Intel® C++ Compiler XE 13.1 User and Reference Guides
This topic only applies to Intel® Many Integrated Core Architecture (Intel® MIC Architecture).
By default, the offload pragma causes the CPU thread that encounters the pragma to wait for completion of the offload before continuing to the next statement. You can execute an asynchronous offload computation, which enables the CPU to initiate the offload and immediately continue to the next statement.
To specify an asynchronous offloaded computation, specify a signal clause in the offload pragma to initiate the computation, and subsequently use the offload_wait pragma to wait for completion of the offloaded computation.
The signal and wait clauses and the offload_wait construct refer to a specific target device, so you must specify target-number in the target() clause.

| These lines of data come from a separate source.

MACE-MPA-0 (machine-learned potential) run on TaWCN (space group Pmm2) finished: volume = 10.6 Å³/atom
r2SCAN run on HgZn₇Te₈ (space group Pm), +3% biaxial strain in the (010) plane finished: hole effective mass (harmonic mean over directions) = 0.220 m_0, avg. in-plane stress (+ = tension) = 2.624 GPa
GFN1-xTB (tight binding) run on Nb2MoWS8, sheet, -1% biaxial strain in its plane finished: mean density of states in a window of roughly ±0.2 eV centred on E_F = 0.722 states/eV per atom, ΔE vs. the undeformed cell = 1.693 meV per atom, avg. in-plane σ_2D (tension > 0) = -1.013 N/m
PBEsol run on HgVSe₂S, two-dimensional (2D) nanosheet, on the lattice of HgPSe2S finished: electron affinity χ = 4.99 eV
Compound	Space group	Functional	Mean density of states in a window of roughly ±0.4 eV centred on EF [states/eV per atom]
RuNi2Ga3	P4/mmm	DFT-LDA	0.449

DFT results

compound	symmetry	theory	ΔE$_{f}$ [eV/atom]
Sc$_{6}$InBi$_{2}$S$_{3}$	C2/m	r2SCAN+rVV10	-1.41
Ni$_{4}$SeO$_{3}$	I-42m	HSE06	-0.79
PbFCl-type lanthanum fluoride selenide	-	SevenNet-l3i5 (machine-learned potential)	-3.02
YZrN$_{2}$	P4/mmm	vdW-DF-cx	-2.17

Calculated properties

MgHfN2 (space group No. 141), temperature: 300 by DFT (PBEsol) -> average lattice thermal conductivity of the isotopically pure crystal at 300 K (BTE, PBEsol) 15.76 W/(m·K), τ_4ph⁻¹/τ_tot⁻¹ of heat-carrying modes (300 K, BTE, PBEsol) 10.2 %, Λ50 (PBEsol phonon BTE, 300 K) 227.6 nm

Querying a signal before the signal has been initiated results in undefined behavior, and a runtime abort of the application. For example, consider a query of a signal (SIG1) on target device 0, where the signal was actually initiated for target device 1. The signal was initiated for target device 1, so there is no signal (SIG1) associated with target device 0, and therefore the application aborts.
The following example enables the CPU to issue offloaded computations and continue concurrent activity without using any additional CPU threads:
char signal_var;
do {
#pragma offload target (mic:0) signal(&signal_var)
{
long_running_mic_compute();
}
concurrent_cpu_activity();
#pragma offload_wait target (mic:0) (&signal_var)
} while (1);